I believe the optimal solution would be {4}, {1,1,1,1}, {6}
The sum of the subsequences is 4, 4, and 6.
The standard deviation of the 3 numbers is ~1.15, which i believe is the lowest possible.
The best algorithm i was able to come up with was to find the cumulative sum of each of the numbers in the sequence, and segment the sequence at each interval of [totalSum/numSubsequences].
For example, given the sequence {4,1,1,1,1,6} , the cumulative sums of the numbers of each sequence is {4,5,6,7,8,14}. The total of all numbers in the sequence is 14, so, given that i want 3 subsequences, i should segment the sequence when the total reaches 14/3 = 4.66 and 2 * 14/3 = 9.333333.

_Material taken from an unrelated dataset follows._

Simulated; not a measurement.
{"property": "adsorption energy", "adsorbate": "HF", "adsorbate_name": "hydrogen fluoride", "adsorbate_formula": "HF", "surface": "bare rutile GeO₂(110)", "series": ["Adsorption of the hydrides of C, N, O and F on bare rutile GeO₂(110), changing the element", "Adsorption of the hydrogen halides on bare rutile GeO₂(110), changing the halogen", "Adsorption of HF on the bare (110) faces of rutile oxides, changing the metal"], "definition": "The energy of the slab with one adsorbate, less those of the relaxed clean slab and the free adsorbate, so that a negative one means binding. It has no zero-point, thermal or spin–orbit term.", "method": "Plane-wave PAW DFT, with a dipole correction and Gaussian smearing of 0.01 eV, extrapolated to none. r²SCAN+rVV10 relaxed the slabs at a cutoff of 570 eV with the Γ point. rev-vdW-DF2, RPBE-D3, HSE06-D3 and ωB97M-V are self-consistent single points on those structures, at 510 eV (570 for ωB97M-V). D3 is the dftd3 library's, with zero damping for RPBE and Becke–Johnson damping for HSE06. The free adsorbate is in a box, at Γ. The DFT code's cutoffs are the middle of a smooth edge, and its single points have its search for lower electronic states. The slab's runs have no spin, and that with the adsorbate was tested for a magnetic state.", "slab": "The slab was cut from the bulk crystal, with 4 trilayers, of which the lowest 2 are held. Its back is bare and relaxed. Its cell has 96 O and 48 Ge, and one adsorbate on one side, which is 0.93 per nm².", "search": "The learned potential PET-MAD with D3 proposed poses from 80 starts and 24 further moves, and a second search proposed other sites for a product. DFT took a few steps in 9 trials, and went on to relax 6. The search was for the whole molecule, and didn't look for its reactions, whose products may lie much lower. Starts were put in contact, so a barrier may lie between the gas and a structure here.", "known_errors": "Against 25 measured energies of small molecules on bare MgO, TiO₂ and ZnO, r²SCAN+rVV10 passed our check. It missed them by 0.12 eV on average (20% of their mean), always binding too strongly, and changes between like cases by 0.08 eV (23%). The other methods' errors in the energies were 9% in rev-vdW-DF2, 17% in RPBE-D3, 24% in HSE06-D3 and 19% in ωB97M-V. None of those adsorbates split or took the slab's atoms, so this case counts as unchecked. In 76 adsorptions of molecules on silicon and, less often, its oxide and nitride, mostly weak ones, the mean differences from our values corrected to CCSD(T) were 8% (0.05 eV) for r²SCAN+rVV10, 10% for rev-vdW-DF2, 12% for ωB97M-V, 15% for RPBE-D3 and 17% for HSE06-D3. In 70 random cases, two searches that were at least as thorough as this one differed by over 0.05 eV in five (by up to 1.2 eV, or about 50%), and in a sixth only one of them found a minimum with the molecule whole. So a lower structure is missed in a few per cent or more. In 25 cases, 1.3 to 2 times the area moved the energy by 0.02 eV on average (1%), and 0.19 at most. In 27 cases on nine crystalline faces, a slab half as thick again moved it by 0.01 eV on average (1%) and 0.08 at most, but on rutile TiO₂(110) the thickness moved it by up to 0.3 eV (12%).", "notes": ["Binding on this face changes with the number of layers. On the bare slab, split water is bound about 0.1 eV (7%) more weakly than with five or six."], "outcome": "No start stayed whole when DFT relaxed it, even one that began with no bond to the surface, so there is no value for the whole adsorbate. The rest is for the lowest product of those starts or of the same at other sites, which needn't be the lowest that there is.", "energy_of_that_product_eV": {"r²SCAN+rVV10": -1.95, "rev-vdW-DF2": -1.61, "RPBE-D3": -1.44, "HSE06-D3": -1.81, "ωB97M-V": -1.92}, "agreement": "The 5 functionals agree on the sign. They span 0.51 eV, or 26% of r²SCAN+rVV10's value.", "in_r²SCAN+rVV10": {"geometry": {"about": "A bond here is a distance within 0.4 Å of the sum of two covalent radii, or 0.3 Å with H.", "binding": "It is split into F (bonded to the surface's Ge) and H (bonded to the surface's O). Within the adsorbate 1 F–H bond opened.", "bonds_to_the_surface": {"adsorbate F to surface Ge (which had bonds to 5 O)": {"ang": [1.77], "bond_index_ICOBI": [0.57]}, "adsorbate H to surface O (which had bonds to 2 Ge)": {"ang": [0.98], "bond_index_ICOBI": [0.75]}}, "hydrogen_bonds_ang": [{"surface O–H···F": 2.01}], "height_of_its_lowest_F_over_the_outermost_O_ang": 0.54, "largest_move_in_the_slab_but_for_H_ang": {"Ge": 0.25}, "shortest_distance_to_its_periodic_images_ang": 9.58}, "rVV10's_term_within_the_whole_eV": -0.13, "bader_charges_e": {"net_on_the_adsorbate's_atoms": -0.09, "at_its_closest_bonds_before_and_after": {"adsorbate F": [-0.72, -0.74], "surface Ge (which had bonds to 5 O)": [2.53, 2.62], "adsorbate H": [0.72, 0.65], "surface O (which had bonds to 2 Ge)": [-1.23, -1.25]}}, "dipole_of_the_free_adsorbate_debye": 1.79, "shift_of_the_vacuum_level_on_adsorption_eV": -0.09, "structure": {"about": "In Å, from the slab's nearest atom, with z along the outward normal.", "cell_ang": [[10.619, 0.0, 0.0], [3.333, 10.083, 0.0], [0.0, 0.0, 29.0]], "adsorbate": ["F 1.64 -2.27 0.53", "H 0.46 -0.63 0.58"], "nearest_atoms_of_the_slab": ["O 0.00 0.00 0.00", "Ge 1.78 -2.46 -1.22", "Ge 1.20 0.92 -1.20", "Ge -1.25 -0.85 -1.20", "O 2.29 -0.62 -1.32", "O -0.13 -2.37 -1.32", "O 3.66 -2.53 -1.20", "O 1.26 -4.27 -1.20", "O 2.29 1.72 -0.04", "O -2.35 -1.64 -0.04", "O -0.06 0.08 -2.42", "O 3.59 -4.97 -0.01", "Ge 4.12 -0.78 -1.49", "Ge -0.55 -4.15 -1.49", "O -2.31 0.78 -1.16", "O -0.01 2.44 -1.16", "O 1.80 -2.49 -3.19"]}}, "orbital_levels_from_the_vacuum_eV": {"about": "A thin slab's edges differ from a thick crystal's, and may be those of either face. An empty level within 1.2 eV of the vacuum is left out.", "r²SCAN+rVV10": {"clean_slab_over_the_whole_zone": {"highest_filled": -8.26, "lowest_empty": -5.97}, "free_adsorbate": {"highest_filled": -10.07}, "with_the_adsorbate_on_the_mesh": {"highest_filled": -8.19, "lowest_empty": -5.84, "shares_of_those_on_the_adsorbate": [0.0, 0.0]}}, "HSE06": {"clean_slab_over_the_whole_zone": {"highest_filled": -9.12, "lowest_empty": -5.63}, "free_adsorbate": {"highest_filled": -11.42}, "with_the_adsorbate_on_the_mesh": {"highest_filled": -9.07, "lowest_empty": -5.5, "shares_of_those_on_the_adsorbate": [0.0, 0.0]}}}, "runs_below": "They are those on the slab with its adsorbate, and any that ran out of memory. The references' had like inputs, and are left out with their warnings. The first steps were stopped after six on purpose, which the DFT code can call a failure.", "run_times": ["search for poses with the learned potential PET-MAD-S 1.6.0 and D3 (146 atoms): 907 s on 16 vCPUs (Intel Xeon).", "r²SCAN+rVV10 first steps from several poses in the DFT code, 3 runs (146 atoms): 144 to 206 s each on 8 vCPUs (AMD EPYC).", "r²SCAN+rVV10 relaxation, 6 runs (146 atoms): 55 to 179 s each on 8 vCPUs (AMD EPYC, Intel Xeon).", "relaxations with a learned potential, and not DFT (146 atoms): 15 s on one shared H100.", "r²SCAN+rVV10 single point (146 atoms): 160 s on 8 vCPUs (AMD EPYC).", "rev-vdW-DF2 and RPBE single points (146 atoms): 64 s on 8 vCPUs (AMD EPYC).", "HSE06 single point (146 atoms): 12 s on one H200.", "ωB97M-V single point (146 atoms): 25 s on one H200."]}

However, there is no actual place in the sequence where the cumulative total is equal to 4.66 - the first cumulative total is 4, and next cumulative total is 5. So should i round up or should i round down? In this case, rounding down to 4 gives the optimal solution, but that isn't always the case. The best I can think of is to try every combination of rounding up and down, but that results in O(2^numSubsequences) complexity.
This seems to be the type of thing that would have a preexisting algorithm to apply, however my Googling has failed me. I am aware of the Partition Problem, which is NP-complete, but that deals with unordered sets, and not ordered sequences.
Any help would be appreciated.